In its pre-budget submission, the legal lobby group says the Fair Deal scheme, which offers financial support to people needing long-term care, is potentially hampering the release of housing stock and contributing to the level of vacant houses in Ireland.
The society said the way the Fair Deal scheme is currently structured makes it less attractive for a homeowner going into a nursing home, or their beneficiaries, to either sell their home, or rent it.
Under the rules as they stand, selling the property would see its full value assessed as part of the financial means of the nursing home resident and go to meet the cost of their care.

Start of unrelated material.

0.6558, 0.336, 0.8421], ["Al", 0.1816, 0.9969, 0.6735], ["Al", 0.0653, 0.8735, 0.8817], ["Al", 0.4627, 0.596, 0.8278], ["O", 0.0888, 0.3859, 0.8075], ["N", 0.6912, 0.3469, 0.6555], ["N", 0.6399, 0.3269, 0.9547], ["Al", 0.6706, 0.1881, 0.9413], ["N", 0.4778, 0.5016, 0.9574], ["N", 0.2632, 0.0778, 0.9582], ["Al", 0.7005, 0.5236, 0.6706], ["Si", 0.3541, 0.8566, 0.6671], ["Al", 0.1657, 0.9524, 0.8129], ["Al", 0.066, 0.1089, 0.8627], ["Al", 0.7232, 0.095, 0.776], ["Al", 0.2674, 0.244, 0.815], ["O", 0.8644, 0.7106, 0.7484], ["Al", 0.3346, 0.6455, 0.8883], ["O", 0.8036, 0.6728, 0.9599], ["O", 0.1558, 0.627, 0.917], ["N", 0.5205, 0.3125, 0.759], ["O", 0.3179, 0.5452, 0.7043], ["N", 0.0796, 0.0669, 0.8165], ["Al", 0.2303, 0.6029, 0.7259], ["N", 0.847, 0.2041, 0.7465], ["Si", 0.6416, 0.4754, 0.8284], ["N", 0.3416, 0.1161, 0.8062], ["O", 0.5122, 0.0425, 0.9603], ["O", 0.7962, 0.6844, 0.6495], ["N", 0.3576, 0.1732, 0.6605], ["Si", 0.8155, 0.9337, 0.8838], ["O", 0.9055, 0.6541, 0.6887], ["O", 0.3778, 0.0182, 0.9133], ["Al", 0.7553, 0.2391, 0.8306], ["N", 0.2771, 0.3385, 0.7723], ["O", 0.1355, 0.466, 0.7539], ["Si", 0.6931, 0.8818, 0.6901], ["N", 0.0651, 0.592, 0.7169], ["O", 0.3744, 0.8179, 0.8688], ["O", 0.1329, 0.839, 0.848], ["N", 0.4671, 0.4294, 0.8183], ["Si", 0.2833, 0.7168, 0.9404], ["O", 0.6401, 0.8254, 0.6563], ["O", 0.416, 0.7693, 0.9196], ["O", 0.5893, 0.6373, 0.7681], ["O", 0.8651, 0.3336, 0.7014], ["Al", 0.5466, 0.3173, 0.7204], ["N", 0.68, 0.1811, 0.8983], ["Si", 0.744, 0.1781, 0.714], ["Al", 0.9133, 0.8198, 0.6788], ["O", 0.1264, 0.8684, 0.7753], ["N", 0.907, 0.108, 0.8865], ["Al", 0.7837, 0.964, 0.9441], ["N", 0.8433, 0.8173, 0.8], ["N", 0.6785, 0.5796, 0.9143], ["N", 0.672, 0.2115, 0.794], ["O", 0.396, 0.983, 0.7556], ["O", 0.236, 0.0997, 0.7439], ["Si", 0.3138, 0.473, 0.946], ["Al", 0.0634, 0.6565, 0.6797], ["Al", 0.9952, 0.2259, 0.9429], ["N", 0.289, 0.4734, 0.911], ["N", 0.9341, 0.9044, 0.8655], ["N", 0.9776, 0.0425, 0.9532], ["N", 0.9548, 0.0157, 0.757], ["Al", 0.066, 0.9366, 0.7443], ["O", 0.6812, 0.4802, 0.7087], ["N", 0.0034, 0.8097, 0.9187], ["Al", 0.5016, 0.146, 0.826], ["Al", 0.4804, 0.4401, 0.7774], ["Al", 0.2273, 0.2502, 0.7342], ["O", 0.0032, 0.5195, 0.6527], ["O", 0.1845, 0.5742, 0.857], ["O", 0.0754, 0.9094, 0.7055]]}, "definitions": "The barrier for holes is the channel's valence edge less the insulator's, and that for electrons is the insulator's conduction edge less the channel's. By our own rule, the glass's valence edge passes over one filled level for every 20 anions, which in oxides usually puts it 0.2 to 0.7 eV under the highest, and with nitrogen can put it further. Its conduction edge passes over up to as many empty levels that are spread over fewer than ten atoms.", "run_times": ["r²SCAN and HSE06 on the channel's crystal (4 atoms): 11 s on 16 vCPUs (Intel Xeon).", "melt, quench and vibrations of the glass with PET-MAD, 6 runs (130 atoms): 1,244 to 4,023 s each on 4 vCPUs (AMD EPYC, Intel Xeon).", "r²SCAN relaxation of the glass in the DFT code, 6 runs (130 atoms): 96 to 415 s each on 16 vCPUs (AMD EPYC, Intel Xeon).", "levels of the glass in the DFT code, once with HSE06 and twice with dielectric-dependent PBE0, 6 runs (130 atoms): 107 to 414 s each on 16 vCPUs (AMD EPYC, Intel Xeon).", "melt and quench of the insulator on the channel with PET-MAD, 10 runs (314 atoms): 701 to 1,709 s each on 16 vCPUs (AMD EPYC, Intel Xeon).", "r²SCAN relaxation of the stack in the DFT code, 10 runs (404 atoms): 307 to 1,190 s each on 16 vCPUs (AMD EPYC, Intel Xeon)."]}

By holding on to the property, vacant, only a percentage of the property value is assessed as means and only over the first three years of care. This sum is not payable until the property is sold after the nursing home resident’s death.
If rented, any income from the rent of the house is not paid to the Fair Deal applicant.
There are currently about 23,500 people availing of the Fair Deal scheme in Ireland.
The Law Society recommends that, if such a house is sold as someone’s main residence, the proceeds should be assessed on the same basis as if the house had not been sold.
It also wants the Fair Deal applicant to be able to keep more than 20 per cent of the rental income should they choose to rent it.
“This, in our view, could potentially release some housing stock,” the society says.
‘Profound negative impact’
It also wants greater consultation on key tax changes in Budget 2019, noting that last year’s decision, to increase the rate of stamp duty on commercial property transactions had a “profound negative impact” on the Irish property market, undermined confidence and created “harmful uncertainty” for property buyers.
“On top of the financial burden this late change caused, it created significant uncertainty in a particularly sensitive market.” said Gavin McGuire, solicitor and chair of the society’s taxation committee.
Now the society wants the Government to introduce a formal technical consultation period between the budget and the Finance Bill, akin to the approach in the UK.
“We believe a similar process would be hugely beneficial, allowing legal practitioners and other expert professionals assist the Oireachtas to achieve its legislative aims,” Mr McGuire said.
The society also wants Government to address the unfair position of qualifying benefits to disabled persons in the case of intestacy, and to address the issue of the Revenue Commissioners, in the event of divorce, not recognising Pension Adjustment Orders.
“The practice discriminates against the second family and runs contrary to the constitutional safeguards granted to divorce,” the society argues.
It also sets out suggestions for improving Ireland as a holding company location.